Questions on the material
1 – Using the text on data analysis phases and types of data, give short answers to the following.
(a) Which phase comes directly after Preparation?
(b) Under which phase is Clustering listed?
(c) Which three items are listed under Postprocessing?
2 – Decide whether each statement agrees with the text on data analysis phases and types of data, answering yes or no and quoting the words that decide it.
(a) Assessing and selecting data belongs to the Analysis phase.
(b) The results of the analysis are interpreted and evaluated in Postprocessing.
(c) In general, there are three different types of data.

Document passage
* * *
Advanced Data Analytics (1) - Phases,Types,Scales of Measurement and Operations
Outline:
- Data Analysis Phases
- Different types of data
- Scales of Measurement
- Operations in Different Scales
1. Data Analysis Phases
Preparation → Preprocessing → Analysis → Postprocessing
Preparation: assess and select data
- Planning
- Data collection
- Feature generation
- Data selection
Preprocessing: clean and filter the data
- Cleaning
- Filtering
- Completion
- Correction
- Standardization
- Transformation
Analysis: visualize and analyze the data
- Visualization
- Correlation
- Regression
- Forecasting
- Classification
- Clustering
Postprocessing: the analysis results are interpreted and evaluated
- Interpretation
- Documentation
- Evaluation
2. Different types of data
Data is a collection of measurement or observations. In general, we have two different types of data: qualitative and quantitate.
* * *
Dataset section
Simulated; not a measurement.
{"formula": "NbCoRuGa", "space_group": "F-43m", "property": "plasma frequency and Fermi velocity", "method": {"name": "r²SCAN", "program": "The DFT code and BoltzTraP2 26.3.1", "known_error": "In our tests on 28 metals, its plasma frequencies missed the measured ones by 13% in the median and were mostly too high, most of all in the magnets Fe and FeSn, at 1.7 and 2.6 times the measured."}, "notes": ["BoltzTraP2 interpolated the bands from 432 irreducible k-points. The sums over the Fermi surface are at 300 K, without spin–orbit coupling, averaged over magnetic domains. The plasma frequency is Drude's, unscreened. All electrons are taken to have one mean free path λ, which isn't calculated. Correlations that make electrons heavier are left out.", "These are the figures of the magnetic order that is given, and can change much with that order.", "The remaining notes are on the crystal's structure and ground state.", "r²SCAN puts the magnetic metals Cr, Fe and Co too low in energy beside many of their compounds, so one that has been made can seem unstable, most of all where that element is among its competing phases.", "r²SCAN can give a metal moments that are too large, or that the real one lacks, and can choose the wrong order."], "values": {"plasma_frequency_eV": 2.81, "rms_fermi_velocity_1e5_m_per_s": 3.47, "resistivity_times_mean_free_path_1e-16_ohm_m2": 22.3}, "structure": {"cell": {"a": 6.075}, "sites": [["Nb", "4a", 0, 0, 0], ["Co", "4c", 0.25, 0.25, 0.25], ["Ru", "4d", 0.75, 0.75, 0.75], ["Ga", "4b", 0.5, 0.5, 0.5]], "relaxed_in": "r²SCAN", "starting_structure": "a calculated one from the Open Quantum Materials Database"}, "ground_state": {"method": "r²SCAN", "program": "dft", "energy_above_hull_meV_per_atom": 67, "magnetic_order": "antiferromagnetic"}, "notes_on_the_results": {"notes": ["On their own k-mesh, these sums have 0.35 states per eV and atom at the Fermi level."]}, "run_times": {"this_property": ["r²SCAN single point with band energies, 5 runs (8 atoms, 768 k-points, spin-polarised): from 15 s (bands at 75 k-points) to 38 s (bands at 320 k-points) on 16 vCPUs (AMD EPYC), summing to 2.3 min.", "BoltzTraP2, band interpolation and Boltzmann transport, 3 runs (8 atoms, 10 bands): from 3 s (75 irreducible k-points) to 4 s (432 irreducible k-points) on 4 vCPUs (Intel Xeon), summing to 10 s.", "Together these used 37 vCPU-minutes."]}}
* * *
Answers below
1 –
(a) Preprocessing
(b) Analysis
(c) Interpretation, Documentation and Evaluation

2 –
(a) No: "Preparation: assess and select data"
(b) Yes: "Postprocessing: the analysis results are interpreted and evaluated"
(c) No: "In general, we have two different types of data"